Jail Visitor Had to Prove She Was On Period

     NASHVILLE (CN) – Jail guards made a female visitor pull down her pants to prove that she was on her period, the woman claims in federal court.
     Jane Doe sued Corrections Corporation of America and South Central Correctional Facility employees for unreasonable search and seizure on Thursday.
     The anonymous plaintiff says their conduct was unconstitutional.
     “Defendants, through their acts and omissions and pursuant to a custom carrying the force of law, required plaintiff to expose her unclothed genitalia to corrections officers to ‘verify’ that she was menstruating,” the complaint states.
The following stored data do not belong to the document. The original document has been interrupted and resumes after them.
{"compound": "orthorhombic Cd2HgSSe3Zn", "space_group": "Pmm2", "system": "(001) in-plane biaxial strain of -2.4%", "method": "DFT (r2SCAN)", "cell volume per atom [Å^3/atom]": 25.9}
{"compound": "CuScSe2", "space_group": "I-42d", "method": "DFT (r2SCAN)", "cell volume per atom [Å^3/atom]": 24.2}
{"compound": "rhombohedral BaCaSe2", "space_group": "R-3m", "method": "PET-OMat-S+D3(BJ) (machine-learned potential)", "cell volume per atom [Å^3/atom]": 30.4}
{"compound": "orthorhombic As3Ga5N2", "space_group": "Imm2", "method": "MACE-MPA-0 (machine-learned potential)", "cell volume per atom [Å^3/atom]": 18.4}
{"compound": "γ-GeSe4Sr2", "system": "(001) in-plane biaxial strain of -1.5%", "method": "DFT (PBEsol)", "cell volume per atom [Å^3/atom]": 27.6, "measured": "unstrained GeSe4Sr2 (Ama2): volume = 28.70 Å³/atom (diffraction)"}
{"compound": "rhombohedral CaRh3SrZn", "space_group": "R3m", "method": "hybrid DFT (HSE06)", "cell volume per atom [Å^3/atom]": 18.4}
{"compound": "hexagonal C2GeSi", "space_group": "P-6m2", "method": "GFN1-xTB (tight binding)", "remark": "doubtful: it relaxed to a cell whose proportions differ from the given one's by over 8%", "cell volume per atom [Å^3/atom]": 18.2}
{"compound": "pyrite iridium(IV) oxide", "method": "PET-OMAD-S (machine-learned potential)", "cell volume per atom [Å^3/atom]": 9.5, "measured": "IrO2 (P42/mnm): volume = 10.68 Å³/atom (diffraction)"}
{"compound": "tetragonal InSn", "space_group": "P4/mmm", "method": "DFT (PBEsol)", "cell volume per atom [Å^3/atom]": 26.1}
{"compound": "orthorhombic HfO8Sn3", "space_group": "Cmmm", "method": "PET-OMAD-S (machine-learned potential)", "cell volume per atom [Å^3/atom]": 12.2}
{"compound": "Zr3S2Se4", "space_group": "P3m1", "method": "rVV10", "cell volume per atom [Å^3/atom]": 25.0}
{"compound": "hexagonal As2Mo3P", "space_group": "P-62c", "method": "rev-vdW-DF2", "cell volume per atom [Å^3/atom]": 15.6}
{"compound": "cubic Ag3Se4Ta", "space_group": "P-43m", "method": "DFT (r2SCAN)", "cell volume per atom [Å^3/atom]": 30.2}
{"compound": "Pd3Si", "space_group": "C2/m", "method": "hybrid DFT (HSE06)", "cell volume per atom [Å^3/atom]": 14.4}
{"compound": "cubic As3NY4", "space_group": "Pm-3m", "method": "vdW-DF2", "cell volume per atom [Å^3/atom]": 24.0}
{"compound": "tetragonal AgCdY2", "space_group": "P4/mmm", "method": "DFT (r2SCAN)", "cell volume per atom [Å^3/atom]": 25.0}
homogeneous gas-phase protolytic reaction between MoOF₄ and HCl producing MoOClF₃ and HF
functional: transition-state theory with Eckart tunneling on ωB97M-V//ωB97X-D3(BJ)
remark: this method missed its lab check on rates; part of the path wasn't followed, so the barrier may be higher
base-10 logarithm of the limiting high-pressure rate constant k∞ in cm³ molecule⁻¹ s⁻¹ at 100 °C: -20.2
base-10 logarithm of the limiting high-pressure rate constant k∞ in cm³ molecule⁻¹ s⁻¹ at 200 °C: -18.7
base-10 logarithm of the limiting high-pressure rate constant k∞ in cm³ molecule⁻¹ s⁻¹ at 300 °C: -17.7
base-10 logarithm of the limiting high-pressure rate constant k∞ in cm³ molecule⁻¹ s⁻¹ at 400 °C: -16.9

Computed values

| Formula | Space group | System | Theory | Remark | Result | observed |
|---|---|---|---|---|---|---|
| Cu2C2N2SeS | P3m1 | m/n superlattice, m = 2, n = 2 | DFT-PBEsol | - | volume 18 Å³/atom | - |
| Zn2AuCdY4 | Pmm2 | m/n superlattice, m = 1, n = 1 | MACE-MPA-0 (machine-learned potential) | - | shear modulus (Hill average) 30.10 GPa; Young's modulus (Hill average) 77.51 GPa; highest zone-centre vibration of the computed cell 146.1 cm⁻¹; Poisson's ratio (Hill average) 0.287; longitudinal speed of sound in a polycrystal 3.827 km/s; transverse speed of sound in a polycrystal 2.090 km/s | - |
| Pd4Mn4Co2PtFe | P1 | m/n superlattice, m = 2, n = 2 | DFT (r2SCAN) | not the ground state | volume 14 Å³/atom | - |
| MoPt2-type Ni2V | - | - | optB86b-vdW | - | formation energy -0.3 eV/atom | - |
| Mg2SrBaP2H2 | P3m1 | m/n superlattice, m = 2, n = 2 | hybrid DFT (HSE06) | - | calculated band gap 2.4 eV | - |
| Pb2Sb2O4ICl | Amm2 | - | DFT (r2SCAN) | - | volume 21 Å³/atom | - |
| GaLaTe2 | Pmn2_1 | - | DFT (r2SCAN) | - | density 6.447 g/cm³; mean distance to the nearest neighbour 2.955 Å; lattice constant a 4.544 Å; lattice constant b 8.344 Å; lattice constant c 6.301 Å; mean distance from Te to its nearest neighbour 2.914 Å | - |
| Sr4SeSTe2 | Pmm2 | - | LAK | - | calculated band gap 2.2 eV | - |
| AgCuAuInBi2 | Pmm2 | 1 + 1 superlattice | DFT (r2SCAN) | - | mean distance from Cu to its 8 nearest neighbours 2.800 Å | - |
| In4SeS | Amm2 | - | OFR2 | - | density of states within about 0.4 eV of the Fermi level 0.271 states/eV per atom | - |
| Pb2Bi2S5 | - | sheet, two layers, turned 180°, S over a deeper S | rev-vdW-DF2 | - | binding energy of the two layers 0.284 J/m² | - |
| Ge3SSeTe | Imm2 | - | hybrid DFT (HSE06) | - | calculated band gap 0.3 eV | - |
| Ni2CaGeSi | P4/nmm | - | DFT-PBEsol | - | volume 15 Å³/atom | - |
| PtNiFeV | P4/mmm | m/n superlattice, m = 1, n = 1 | DFT (LDA) | doubtful | formation energy -0.3 eV/atom | - |
| Pb4SrBa | P2_1/m | m/n superlattice, m = 2, n = 2 | DFT (r2SCAN) | - | mean distance from Ba to its 6 nearest neighbours 3.507 Å; mean distance from Sr to its 6 nearest neighbours 3.417 Å | - |
| Ti2CdAu | P21/m | 4 + 4 superlattice | DFT (r2SCAN) | - | mean distance from Au to its 14 nearest neighbours 3.015 Å; mean distance from Cd to its 14 nearest neighbours 3.080 Å | - |
| InMg2Rh3 | P4/mmm | - | hybrid DFT (HSE06) | - | formation energy -0.7 eV/atom | - |
| PbSi5 | P2_1/m | - | DFT (LDA) | doubtful: it includes the strain energy of another functional's geometry | formation energy 0.2 eV/atom | - |
| GaInP2 | P3m1 | m/n superlattice, m = 1, n = 1 | DFT (LDA) | - | bulk modulus 80 GPa | - |
| LuOBr | - | atomically thin sheet, parallel-stacked bilayer, Br on top of O | HISS+SOC | - | ionization potential 8.2 eV | - |
| chalcopyrite CuInSe2 | I-42d | - | N12 | - | volume 24 Å³/atom | volume 24.26 Å³/atom (diffraction) |
| PdV2 | P4/nmm | - | AM05 | - | calculated band gap 0.0 eV | - |
| Hf4MnFeIr2 | P4/nmm | 2 + 2 superlattice | PBEsol+DMFT | - | largest lasting moment of a d shell in the paramagnet 0.931 μB; largest instantaneous moment of a d shell 1.855 μB; mass enhancement of the quasiparticles 1.986 | - |
| Ga2Se2Te | I41md | - | DFT-PBEsol | - | onset of strong absorption (10 per μm) 2.409 eV; reflectance at 589 nm 30.15 %; refractive index at 589 nm 3.417; extinction coefficient at 589 nm 0.239; refractive index at 193 nm 1.773; extinction coefficient at 193 nm 2.055 | - |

Calculated properties

| Crystal | Symmetry | Case | Method | Remark | Result |
|---|---|---|---|---|---|
| rhombohedral LiTi2(PO4)3 | - | n-type conduction | HSE06 with spin–orbit coupling | The electrons are so heavy that they may hop rather than move in bands, which the calculation assumes | thermoelectric power (TEP) at 300 K with doping of 1e+18 per cubic centimetre -759 μV K⁻¹; thermoelectric power (TEP) at 300 K with doping of 1e+19 per cubic centimetre -561 μV K⁻¹; thermoelectric power (TEP) at 300 K with doping of 1e+20 per cubic centimetre -362 μV K⁻¹; thermoelectric power (TEP) at 300 K with doping of 1e+21 per cubic centimetre -160 μV K⁻¹ |
| NH4Ga(NH3)F4 | C2/m | n-type conduction | r²SCAN with spin–orbit coupling | - | thermoelectric power (TEP) at 300 K with doping of 1e+18 per cubic centimetre -407 μV K⁻¹; thermoelectric power (TEP) at 300 K with doping of 1e+19 per cubic centimetre -216 μV K⁻¹; thermoelectric power (TEP) at 300 K with doping of 1e+20 per cubic centimetre -70 μV K⁻¹ |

* TaWAu₈ (Cmmm): SOGGA ΔE_f 0.02 eV atom⁻¹
* ScHfRuFe (F4̄3m): AM05 ΔE_f -0.42 eV atom⁻¹
* Cs2CuAuBr6 (I4/mmm): SOGGA11 ΔE_f -0.91 eV atom⁻¹
* InAl2B2As5 (Imm2): LDA ΔE_f -0.07 eV atom⁻¹
* Cs₂KMoI₆ (Fm3̄m): HSE06 ΔE_f -1.24 eV atom⁻¹
* Ba4TeO3 (Pm-3m): TPSS (remark: doubtful: it includes the strain energy of another functional's geometry) ΔE_f -1.89 eV atom⁻¹
* ZrCoNiSi₂ (I4̄m2): WC (remark: doubtful: it includes the strain energy of another functional's geometry) ΔE_f -0.85 eV atom⁻¹
* ordered InTe₀.₂₅Se₀.₅S₀.₂₅ (Cm): optPBE-vdW ΔE_f -0.48 eV atom⁻¹
* ordered Sn₀.₂₅Ge₀.₇₅ (Cmcm): revTPSS (remark: doubtful: it includes the strain energy of another functional's geometry) ΔE_f 0.03 eV atom⁻¹
* Pb3CdSe2Te2 (R3m): LDA ΔE_f -0.23 eV atom⁻¹
* TlGa3Al2P6 (P3m1): r2SCAN ΔE_f -0.45 eV atom⁻¹
* PdSbSe (Pmn2₁): BEEF-vdW ΔE_f -0.36 eV atom⁻¹
* HfTi2Hg3 (P4/mmm): PET-OMat-S (machine-learned potential) ΔE_f 0.01 eV atom⁻¹
* BaSrPdGa (R3m): PET-OMAD-S (machine-learned potential) ΔE_f -0.51 eV atom⁻¹
* WNi₂ (Immm): optB88-vdW (remark: doubtful: it includes the strain energy of another functional's geometry) ΔE_f -0.09 eV atom⁻¹
* BAl2P2As (I-4m2): PBEsol ΔE_f -0.22 eV atom⁻¹
* Rb₂NbCl₃F (Immm): PBEsol ΔE_f -1.66 eV atom⁻¹
* KLiCu2Br4 (I222): MS2 (remark: doubtful: it includes the strain energy of another functional's geometry) ΔE_f -0.99 eV atom⁻¹
* SrIrFeB₂ (I4̄m2): HSE06 (remark: doubtful) ΔE_f -0.24 eV atom⁻¹
* WTa3C4 (Amm2): TM ΔE_f 0.10 eV atom⁻¹
* HfTiAu (P4/nmm): vdW-DF-cx (remark: doubtful: it includes the strain energy of another functional's geometry) ΔE_f -0.41 eV atom⁻¹
* Cd₂Zn₄S₃Se₃ (P3m1): r2SCAN ΔE_f -0.83 eV atom⁻¹
* Cr2Ni (Fd-3m): PET-OMat-S (machine-learned potential) ΔE_f 0.26 eV atom⁻¹
* SrCuYS₃ (Cmcm): LDA (remark: doubtful: it includes the strain energy of another functional's geometry) ΔE_f -1.85 eV atom⁻¹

DFT results

- Ca3N2 [P-3m1]: r²SCAN formation energy per atom -0.87 eV/atom; vs measured: Ca3N2 (Ia-3): formation enthalpy -103.2 kcal/mol
- johachidolite CaAlB$_{3}$O$_{7}$: HSE formation energy per atom -2.85 eV/atom
- Rb$_{2}$HfTe$_{3}$ [#12]: r²SCAN+rVV10 formation energy per atom -1.15 eV/atom
- BaLa2ZnSe5 [I4/mcm]: r²SCAN+rVV10 formation energy per atom -2.04 eV/atom
- Ra2Hg [R-3m], no spin: r²SCAN+D4 formation energy per atom -0.25 eV/atom
- Zr$_{5}$CN$_{4}$ [#166]: r²SCAN formation energy per atom -1.77 eV/atom
- U$_{2}$ZrO$_{4}$Cl$_{8}$ [#2]: r²SCAN formation energy per atom -2.40 eV/atom
- Mg$_{2}$OTe [#59]: r²SCAN formation energy per atom -1.87 eV/atom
Computed values

According to PET-OMATPES (a learned potential that was trained on r²SCAN), at its own relaxed structure and not DFT's, D019 YAl3 (space group P63/mmc) has a volume per atom of 19.6 Å³ per atom. At the DFT-PBE level, wurtzite MgTe (space group P63mc) shows a volume per atom of 34.5 Å³ per atom. In the lab, MgTe (P63mc) shows a volume of 32.42 Å³/atom (diffraction). According to vdW-DF-cx, rocksalt lanthanum monotelluride (space group Fm3̄m) has a volume per atom of 32.9 Å³ per atom. Measurements on LaTe (Fm-3m) find a volume of 33.22 Å³/atom (diffraction). At the HSE06+D3 level, C14 Laves phase TiCr₂ shows a volume per atom of 12.8 Å³ per atom. When TiCr2 (P63/mmc) is measured, the volume is 14.05 Å³/atom (diffraction). At the r²SCANh level, L12 FePd₃ shows a volume per atom of 14.4 Å³ per atom. At the revPBE+D3 level, Cd2SiO4 (space group Fddd) shows a volume per atom of 12.7 Å³ per atom. At the PBE0 level, bismuth telluride chloride (space group P6₃mc) shows a volume per atom of 36.1 Å³ per atom. According to MS2, BiMn₂O₅ (space group Pbam) has a volume per atom of 11.5 Å³ per atom. As measured, it has a volume of 11.59 Å³/atom (diffraction).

First-principles data

r2SCAN+D3(BJ)-ATM predicts that monoclinic ordered Cd0.6Zn0.4Te0.8Se0.2 (space group Cm) has a volume of 30.6 Å³/atom.

GFN1-xTB (tight binding) gives monoclinic Si4CSn3 (space group Cm) (remark: doubtful: it relaxed to a cell whose proportions differ from the given one's by over 8%) a volume of 17.7 Å³/atom.

r2SCAN gives rhombohedral CaTaN2(10-10) surface (space group R-3m) (5.4 Å thick) an average nearest-neighbour interatomic distance of 2.024 angstrom, a height difference between the highest and lowest nuclei in the film of 6.302 angstrom and a shortest interatomic contact of 1.811 angstrom.

PBEsol gives a Cr dopant on a Ti site in cubic TiCu2Al (space group Fm-3m) (1 out of 8) a substitution energy of 1.70 eV.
Cs2HgBiF6 in Fm-3m was studied in DFT (PBEsol), where its ΔH<sub>f</sub> equals -2.25 eV per atom. Within DFT (PBE), B3 zirconium monocarbide is found to have a ΔH<sub>f</sub> of -0.31 eV per atom. Measurements on ZrC (cubic, NaCl-type, Fm-3m) find a formation enthalpy of -202.1 kJ/mol. Within DFT (PBE), tetragonal CdBi<sub>2</sub>O<sub>6</sub> in P4<sub>2</sub>/mnm, No. 136 (remark: doubtful) is found to have a ΔH<sub>f</sub> of -0.78 eV per atom. monoclinic Ag<sub>2</sub>GaAlO<sub>4</sub> in C2/m, No. 12 was studied in SevenNet-l3i5 (machine-learned potential), where its ΔH<sub>f</sub> equals -1.50 eV per atom.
| Crystal | Symmetry | System | Functional | Result |
|---|---|---|---|---|
| Y2Mn3NiSi4 | P-4m2, No. 115 | - | HSE06 | density of states within about 0.2 eV of the Fermi level 0.277 states/eV per atom; largest spin moment on one atom 4.054 μB |
| RuAg2Cu3 | P3m1, No. 156 | - | TPSS | density of states within about 0.2 eV of the Fermi level 0.576 states/eV per atom; largest spin moment on one atom 0.743 μB |
| La2Rh4IrAs3 | P-4m2, No. 115 | - | PBEsol | density of states within about 0.2 eV of the Fermi level 0.888 states/eV per atom |
| Sc4Co | I4/m, No. 87 | - | r2SCAN-L | density of states within about 0.2 eV of the Fermi level 1.185 states/eV per atom |
| NaInAs | C2/m, No. 12 | (001) in-plane biaxial strain of +0.5% | BLYP | density of states within about 0.2 eV of the Fermi level 0.084 states/eV per atom |
| 1T-niobium disulfide | - | at a pressure of 2 GPa | rev-vdW-DF2 | density of states within about 0.2 eV of the Fermi level 0.565 states/eV per atom; mean Fermi velocity 4.685 10⁵ m/s |
| Cr4Mg2CAs | P-3m1 | - | AM05 | density of states within about 0.2 eV of the Fermi level 1.010 states/eV per atom; largest spin moment on one atom 0.000 μB |
| Ru3CuCo3 | R3m, No. 160 | - | r2SCAN | density of states within about 0.2 eV of the Fermi level 0.961 states/eV per atom; spin polarisation near the Fermi level 1.78 %; largest spin moment on one atom 2.040 μB |
| PbGe4 | R-3m, No. 166 | constrained to the SnGe4 lattice | r2SCAN+rVV10 | density of states within about 0.2 eV of the Fermi level 0.217 states/eV per atom |
| Pb2HgTe3 | Immm, No. 71 | - | vdW-DF-C09 | density of states within about 0.2 eV of the Fermi level 0.277 states/eV per atom |
| ordered Zn0.2Hg0.8Se0.4Te0.6 | C2/m, No. 12 | - | OFR2 | density of states within about 0.2 eV of the Fermi level 0.483 states/eV per atom |
| CoPt2Cu | P4/mmm | - | BEEF-vdW | density of states within about 0.2 eV of the Fermi level 0.787 states/eV per atom; mean Fermi velocity 4.042 10⁵ m/s; spin polarisation near the Fermi level -49.98 %; shear modulus (Hill average) 81.87 GPa; Young's modulus (Hill average) 214.0 GPa; elastic constant C11 331.7 GPa |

| compound | case | functional | shift of the vacuum level from the unmodified surface, relative to the potential deep in the slab [eV] |
|---|---|---|---|
| surface-hydroxylated bixbyite Y2O3(111) (3.1 × 10¹⁴ bridging OH/cm²) after HF uptake of 0.5 × 10¹⁴ cm⁻² | 1.94 nm^2 surface supercell | r2SCAN+rVV10 | 0.06 |
| initially bare wurtzite ZnO(10-10), after adsorbing 3.0 HBr per nm² | 1.34 nm² cell | RPBE//r2SCAN+rVV10 | 0.43 |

First-principles data

reaction Mo(PhEt)2* + O* → Mo(PhEt)* + cyclo[C(CH2CH3)(O)CHCHCHCHCH]* on Mo(321), PhEt: ethylbenzene by r2SCAN+rVV10//rev-vdW-DF2 (remark: this method puts whole depositions too far uphill) => reaction energy with each species adsorbed separately 1.05 eV
breakdown of CH2C(O)CHCC(CC)CC already adsorbed on ruthenium (10-11) into CH2C(O)CHCC(C)CC* and adsorbed C by RPBE//rev-vdW-DF2 (remark: not checked against measurements) => reaction energy with each species adsorbed separately -0.69 eV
crystal, system, functional, shortest bond of Sc (at its best place at the wall) [Å], Bader charge of Sc (at its best place at the wall) [e], shortest bond of Sc (in its preferred domain) [Å], Bader charge of Sc (in its preferred domain) [e]
Sc_Al at the 180° (21-30) domain wall in wurtzite AlN, "kinked IDB*, kink spacing 2½ cells, migrating by kink motion, charge state 0, one defect per 123 Å² of wall", r²SCAN+rVV10, 2.03, 1.89, 2.04, 1.88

First-principles data

With PBEsol ΔSCF on r2SCAN+rVV10 geometries, we obtain for a surface Al atom (bonded to F and 4 O, and to F of the adsorbate; 3.4 Å below the adsorbate-free surface's top heavy atom) beside reacted SiF4 (split into F3Si (on Al, F and O) and F (on Al)) on amorphous Al2O3 with 7.2 F atoms/nm² (at a coverage of 0.90/nm²) (remark: its lab check passed, but had no case like this; one small patch, and a learned potential made the glass; the surface is metastable, as it has a lower form; its calibration, in a metal, may not carry over; other products may be lower) an Al 2p3/2 core-level binding energy (CLBE, from the surface's pre-adsorption vacuum level, aligned to one measured peak) of 81.32 eV.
{"formula": "chalcopyrite CuInSe2", "sg": "I-42d", "case": "+2.4% uniaxial strain along [110]", "xc": "r2SCAN", "E(ε) − E(0) [meV atom⁻¹]": 2.673, "longitudinal stress in uniaxial tension (+) or compression (−) [GPa]": 1.506}
{"formula": "TaTiN2", "sg": "P4/mmm", "case": "+2.4% biaxial strain in the (001) plane", "xc": "r2SCAN", "remark": "doubtful", "E(ε) − E(0) [meV atom⁻¹]": 26.08}
{"formula": "TiVO4", "case": "2D sheet, -0.75% uniaxial strain in its plane, at right angles to a shortest lattice vector", "xc": "CHGNet 0.3.0 (machine-learned potential)", "E(ε) − E(0) [meV atom⁻¹]": 0.063, "uniaxial membrane stress (negative in compression) [N/m]": -0.178}
{"formula": "MgNd2Cu2", "sg": "P4/mbm", "case": "-2.4% biaxial strain in the (001) plane", "xc": "MACE-MPA-0 (machine-learned potential)", "E(ε) − E(0) [meV atom⁻¹]": 4.157, "mean in-plane normal stress in the tension-positive convention [GPa]": -1.073}
{"formula": "Sn4SiGe5", "sg": "Imm2", "case": "+1.5% biaxial strain in the (001) plane", "xc": "GFN1-xTB (tight binding)", "E(ε) − E(0) [meV atom⁻¹]": 3.176, "mean in-plane normal stress in the tension-positive convention [GPa]": 1.119}
{"formula": "monoclinic YScIn2N4", "sg": "Cm", "case": "-2% biaxial strain in the (100) plane", "xc": "PET-MAD-S 1.6 (machine-learned potential)", "E(ε) − E(0) [meV atom⁻¹]": 13.08, "mean in-plane normal stress in the tension-positive convention [GPa]": -8.419}
{"formula": "monoclinic Ga7AlP3As5", "sg": "Cm", "case": "-1.6% biaxial strain in the (001) plane", "xc": "GFN1-xTB (tight binding)", "E(ε) − E(0) [meV atom⁻¹]": 4.005, "mean in-plane normal stress in the tension-positive convention [GPa]": -1.770}
{"formula": "orthorhombic SbNbO4", "sg": "Pna2_1", "case": "-0.5% biaxial strain in the (001) plane", "xc": "MACE-MPA-0 (machine-learned potential)", "E(ε) − E(0) [meV atom⁻¹]": 0.295, "mean in-plane normal stress in the tension-positive convention [GPa]": -0.654}
{"formula": "trigonal TaWTi2N4", "sg": "P3m1", "case": "+2.4% uniaxial strain along [0001]", "xc": "CHGNet 0.3.0 (machine-learned potential)", "E(ε) − E(0) [meV atom⁻¹]": 6.260, "longitudinal stress in uniaxial tension (+) or compression (−) [GPa]": 8.380}
{"formula": "MnRh", "sg": "Pm-3m", "case": "+2% biaxial strain in the (001) plane", "xc": "MACE-MPA-0 (machine-learned potential)", "E(ε) − E(0) [meV atom⁻¹]": 8.163, "mean in-plane normal stress in the tension-positive convention [GPa]": 4.679}
{"formula": "rhombohedral SmLa", "sg": "R-3m", "case": "+1.5% uniaxial strain along [1-100], other dimensions held", "xc": "PET-OMat-S (machine-learned potential)", "E(ε) − E(0) [meV atom⁻¹]": 1.221, "longitudinal stress in uniaxial tension (+) or compression (−) [GPa]": 0.731}
{"formula": "ZrSnSe3Te", "case": "sheet, -1.5% biaxial strain in its plane", "xc": "PET-OMAD-S (machine-learned potential)", "E(ε) − E(0) [meV atom⁻¹]": 4.032, "mean in-plane 2D stress (positive = tensile) [N/m]": -1.039}
{"formula": "orthorhombic Ta3Ru2Rh2Co5", "sg": "Pmm2", "case": "+3% biaxial strain in the (001) plane, other dimensions held", "xc": "PBE", "remark": "doubtful", "E(ε) − E(0) [meV atom⁻¹]": 37.34}
{"formula": "willemite-II Si3N4", "sg": "I-43d", "case": "-1% biaxial strain in the (111) plane", "xc": "SevenNet-0 (machine-learned potential)", "E(ε) − E(0) [meV atom⁻¹]": 3.648, "mean in-plane normal stress in the tension-positive convention [GPa]": -6.079}
{"formula": "monoclinic YSc2Ga3N6", "sg": "C2", "case": "+1.5% biaxial strain in the (010) plane", "xc": "PET-OMat-S+D3(BJ) (machine-learned potential)", "E(ε) − E(0) [meV atom⁻¹]": 6.154, "mean in-plane normal stress in the tension-positive convention [GPa]": 5.837}
{"formula": "zinc-blende InP", "sg": "F-43m", "case": "+1.6% uniaxial strain along [001]", "xc": "PBEsol", "E(ε) − E(0) [meV atom⁻¹]": 1.174, "longitudinal stress in uniaxial tension (+) or compression (−) [GPa]": 0.943}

     She was visiting an inmate at South Central last April when one officer asked about her “feminine sanitary napkin” that was sticking out of her pocket, the complaint says.
     Doe told two officers that she was on her menstrual cycle and one replied, “But I’ll have to make sure you are.”
     She was taken to a restroom, frisked for contraband, and was forced to pull down her pants for inspection, the plaintiff claims.
     “Plaintiff pulled her pants and underwear down, exposing her genitalia. Defendant [Jane Roe] Garska visually inspected plaintiff’s exposed genitalia and looked upon her vaginal area,” the complaint states. “Defendant Garska positioned herself so that her eyes were approximately level with plaintiff’s hips and unclothed pelvic area.”
     After Garska “was satisfied that plaintiff was menstruating,” Doe was able to leave the restroom and allowed to visit the inmate, according to the lawsuit.
     She says she later called the jail’s chief of security but he told her that what she experienced was standard procedure.
     “Plaintiff should not be forced to make the intolerable choice between abstaining from visiting an inmate in prison because she is on her period and visiting the prison with the risk of being subjected to another humiliating and degrading search of her exposed genitalia,” the complaint states.
     Doe seeks compensatory and punitive damages.
     She is represented by Tricia Herzfeld of Ozment Law in Nashville.